> [Exercise brief]: Please retype the records below exactly, from the first line down to and including the line with "optB88-vdW run on".

> [Provided data]:

DFT results

DFT (PBEsol) run on ordered Sn0.2Ge0.8S0.2Te0.8 [R3m], (11-20) facet, 8.4 Å film finished: conduction band minimum below the vacuum level = 4.1 eV
DFT (PBEsol) run on MoS2, 2D sheet finished: conduction band minimum below the vacuum level = 4.2 eV
PBE+D3(BJ) run on SnSSe [C2/m], 2D sheet, 1 layer finished: conduction band minimum below the vacuum level = 5.2 eV
r2SCAN+rVV10 run on ThTe3 [P21/m], 2D sheet, 2 layers finished: conduction band minimum below the vacuum level = 4.9 eV
DFT (PBE) run on ordered GeS1.4Se0.6, 2D sheet (remark: doubtful) finished: conduction band minimum below the vacuum level = 5.7 eV
HSE06@PBE run on BiSbTe3 [R3m], 2D sheet, 2 layers (remark: doubtful) finished: conduction band minimum below the vacuum level = 4.2 eV
optB88-vdW run on CsCl, (001) surface slab, about 14 Å thick, with Rb for the outermost Cs finished: conduction band minimum below the vacuum level = 1.6 eV
DFT (PBE) run on CrCl3, titanium dopant on a chromium site (Ti(Cr)) in a sheet, 1 in 8 finished: conduction band minimum below the vacuum level = 5.1 eV
HSE06@PBE run on Ba2PCl [R-3m], (11-20) facet, 4.6 Å film finished: conduction band minimum below the vacuum level = 1.5 eV
PBE+D3 run on GeSi2C2Sn [P3m1], (11-20) surface, 7.1 Å film finished: conduction band minimum below the vacuum level = 4.1 eV
hybrid DFT (HSE06) run on BiSnSbTe4 [R3m], 2D sheet, 2 layers (remark: doubtful) finished: conduction band minimum below the vacuum level = 4.4 eV
HSEsol run on GaTlSeTe [R3m], 2D sheet, 2 layers (remark: doubtful) finished: conduction band minimum below the vacuum level = 3.7 eV
PBEsol+D3(BJ) run on half-Heusler CdLiAs, (110) facet, 6.7 Å film finished: conduction band minimum below the vacuum level = 3.8 eV
DFT (r2SCAN) run on ilmenite-type SnCdO3, (11-20) facet, 11.0 Å film finished: conduction band minimum below the vacuum level = 5.5 eV
PBE0@PBE run on ordered In0.5Ga0.5Se [R3m], 2D sheet, 4 layers (remark: doubtful) finished: conduction band minimum below the vacuum level = 3.8 eV
rSCAN run on rhombohedral Bi2Se3, 2D sheet, 1 layer finished: conduction band minimum below the vacuum level = 5.0 eV
DFT (r2SCAN) run on CaKCO3F [P-6m2], (11-20) facet, 7.7 Å film finished: conduction band minimum below the vacuum level = 1.5 eV
DFT (PBEsol) run on Cd2CaSb2 [P-3m1], (10-11) facet, 7.1 Å film finished: conduction band minimum below the vacuum level = 3.8 eV
PBE+D3(BJ) run on orthorhombic NaBF4, (001) facet, 13.8 Å film finished: conduction band minimum below the vacuum level = 1.3 eV
LAK run on BiSbSe3, 2D sheet finished: conduction band minimum below the vacuum level = 4.7 eV
DFT (PBEsol) run on chalcopyrite GaCuTe2, (110) facet, 6.4 Å film finished: conduction band minimum below the vacuum level = 4.7 eV
PBE+D3(BJ) run on MoSeTe [P-3m1], 2D sheet, 3 layers (remark: doubtful) finished: conduction band minimum below the vacuum level = 4.4 eV
DFT (LDA) run on alpha-GeS, 2D sheet, 1 layer finished: conduction band minimum below the vacuum level = 3.8 eV; vs expt.: GeS (Pnma): electron affinity 4.11 eV (photoemission ionisation energy minus band gap)
DFT (LDA) run on GeSi2N4 [P21/m], (010) facet, 4.4 Å film finished: conduction band minimum below the vacuum level = 5.5 eV
DFT (PBE) run on BaCaF4 [R-3m], (11-20) surface, 6.3 Å film finished: conduction band minimum below the vacuum level = 1.0 eV
DFT (LDA) run on In2Cu3ScO6 [C2/m], (010) facet, 14.8 Å film finished: conduction band minimum below the vacuum level = 4.1 eV
HSE03 run on Hf2Sn2Se3S5 [Cm], sheet, 1 layer (remark: doubtful) finished: conduction band minimum below the vacuum level = 6.1 eV
LAK run on In5AlSe6, 2D sheet (remark: doubtful) finished: conduction band minimum below the vacuum level = 3.9 eV
DFT (PBEsol) run on ordered Hf0.5Ti0.5O2 [C2/m], (100) facet, 15.2 Å film finished: conduction band minimum below the vacuum level = 3.7 eV
vdW-DF run on ordered Ge0.5Sn0.5O2 [Cmmm], (010) facet, 6.6 Å film finished: conduction band minimum below the vacuum level = 6.3 eV
DFT (PBEsol) run on zincblende BP, (110) facet, 6.4 Å film finished: conduction band minimum below the vacuum level = 5.2 eV
HSE03 run on In6Ga2Se5S3, sheet finished: conduction band minimum below the vacuum level = 4.2 eV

> [Solution to the exercise]:
DFT results

DFT (PBEsol) run on ordered Sn0.2Ge0.8S0.2Te0.8 [R3m], (11-20) facet, 8.4 Å film finished: conduction band minimum below the vacuum level = 4.1 eV
DFT (PBEsol) run on MoS2, 2D sheet finished: conduction band minimum below the vacuum level = 4.2 eV
PBE+D3(BJ) run on SnSSe [C2/m], 2D sheet, 1 layer finished: conduction band minimum below the vacuum level = 5.2 eV
r2SCAN+rVV10 run on ThTe3 [P21/m], 2D sheet, 2 layers finished: conduction band minimum below the vacuum level = 4.9 eV
DFT (PBE) run on ordered GeS1.4Se0.6, 2D sheet (remark: doubtful) finished: conduction band minimum below the vacuum level = 5.7 eV
HSE06@PBE run on BiSbTe3 [R3m], 2D sheet, 2 layers (remark: doubtful) finished: conduction band minimum below the vacuum level = 4.2 eV
optB88-vdW run on CsCl, (001) surface slab, about 14 Å thick, with Rb for the outermost Cs finished: conduction band minimum below the vacuum level = 1.6 eV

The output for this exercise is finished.